Just how can someone who's been his own boss for the past 35 years start taking orders from someone else - in this case, Time Warner chairman Gerald Levin? Both sides were maintaining a discreet silence on this, publicly endorsing each other just a week ago at World Report, an international TV journalists' conference run by CNN - Ted's global news network. "We're doing fine," he says in his distinctive Southern drawl. "There are always problems when you get married, right? But if you have a good attitude and you want to be married - and we are ... When I was chairman of Turner Broadcasting I tried to be the best chairman I could. And now I'm trying to be the best vice-chairman I can. It's a big difference."
He's not joking. Ted built up TBS over decades, founding his empire on the ashes of his father's billboard advertising business in Atlanta. Turner Snr committed suicide when Ted was 24, but not before selling the company which was on the point of collapse - a situation his playboy son was not expected to retrieve.

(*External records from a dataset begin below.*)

| compound | space group | functional | ρλ along the worst axis [×10⁻¹⁶ Ω m²] |
|---|---|---|---|
| Sc7Pd4Zr3 | C2/m, #12 | ML-r²SCAN | 38 |
| Pd4RhTa | C2/m, #12 | ML-r²SCAN | 16 |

Compound & Space group & System & Method & Remark & Result \\
\hline
InAs/In0.25Al0.75As0.8125Sb0.1875 (substrate: InP(001)) & - & - & ML-HSE06 + SOC & this method failed a lab check & ΔEc (second layer relative to the first layer) 1.05 eV \\
Cr3Zr/ZrO2 & - & - & ML-r²SCAN & a learned potential made the glass & unrelaxed work of adhesion 3.63 J/m2 \\
Gd3Zr3WO14 & C222 & - & ML-r²SCAN & - & total (electronic + ionic) dielectric constant 27.1 \\
LaYAl2O6 & Pmc21 & Al on O's site & ML-HSE06 & further charges may be stable & trap level Et − Ev (0/-1) 4.73 eV \\
cubic PbCaZrTiO6 & F-43m & - & ML-HSE06 & - & optical dielectric constant 5.31 \\
monolayer GaSe on TiS2 & - & - & ML-r²SCAN+rVV10 & - & rigid work of separation 0.25 J/m2 \\
film of Si(100) on rhombohedral Al2O3(01-12) & - & - & ML-r²SCAN+rVV10 with HSE06 band edges & - & ΔEv (film relative to the substrate) 4.70 eV \\
film of PrScO3(101) on WS2(0001) & - & - & ML-r²SCAN+rVV10 with HSE06 band edges & 4f levels left out & ΔEv (film relative to the substrate) -0.57 eV \\
Pnma TiSi(210) on Pm-3m MgPd(100), fit 3 & - & - & ML-r²SCAN+rVV10 & this method failed a lab check & ideal work of separation 3.06 J/m2 \\
CsNaSb & I4/mmm & (101) surface & ML-r²SCAN+rVV10 & - & ionisation energy 2.03 eV \\
yttrium in copper at 400 K & - & - & ML-r²SCAN & - & grain boundary segregation free energy -1.47 eV \\
hexagonal SrGeTeO6 & P-6c2 & - & ML-r²SCAN & - & total (electronic + ionic) dielectric constant 8.7 \\
rhombohedral Y6Zr9IrN10 & R3m & - & ML-PBEsol & - & formation energy per atom -1.60 eV per atom \\
hexagonal CaPd2 & P6/mmm & - & ML-r²SCAN & - & intrinsic resistivity at 300 K 10.7 μΩ·cm \\
monoclinic CaMg2Ga2 & C2/m & - & ML-r²SCAN & - & formation energy per atom -0.33 eV per atom \\
Tm3Ru2Ge3 & Cmcm & - & ML-r²SCAN & - & rigidity modulus 65 GPa \\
Estimates, from a fitted model

For each compound: ML-estimated elastic constant c11 [gigapascals]; ML-estimated melting temperature T_m [kelvins]
PrNiIn5: 120, 1166
Os4Bi12Pr: 130, 1105
Rh2AlMn: 250, 1933
TbKI4: 26, 880
Al0.8Co5.372Pd0.948W0.88 (Pm-3m): 290, 1548
CdLiF3: 130, 1099
VGe2 (P6_222, No. 180): 260, 1479
Ca0.2Sc0.8: 65, 1353
Be2Ag8Ge3O12: 130, 1204
EuTi0.89Nb0.11O3: 310, 2097
Tl0.93C0.2B1.8: 210, 1300
Fe0.2Mn0.8: 160, 1395
GaIr3: 390, 1788
Mo3Sb5.87Te1.13: 180, 1467
Ni50Mg33Sn17: 190, 1357
Co0.9Cr0.1: 260, 1569
Rh2Ga2Y: 170, 1605
Mn0.98Mg0.01Ca0.01C0.9Si0.1O3: 220, 1309
Co3DyCs6Br15: 25, 870
PdGe2: 170, 900
Ga20.3Mo0.5V1.5: 100, 675
Fe0.58Ni0.42: 190, 1462
MgS2: 120, 1290
Mo3Sb2.91Te4.09: 130, 1418
TmI0.6Br2.4: 38, 1146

Driven to prove his worth, Ted transformed himself into a business dynamo. He won back the Atlanta business and, in 1968, bought a bankrupt radio station in neighbouring Chattanooga. Two years later, he moved into TV, purchasing the Atlanta station Channel 17. In the mid-Seventies, he invented the "Superstation" - a single station transmitted to cable systems throughout the US via satellite. In the Eighties he launched CNN, which initially lost him $1m a week and was dubbed Chicken Noodle Network after a series of on-air blunders.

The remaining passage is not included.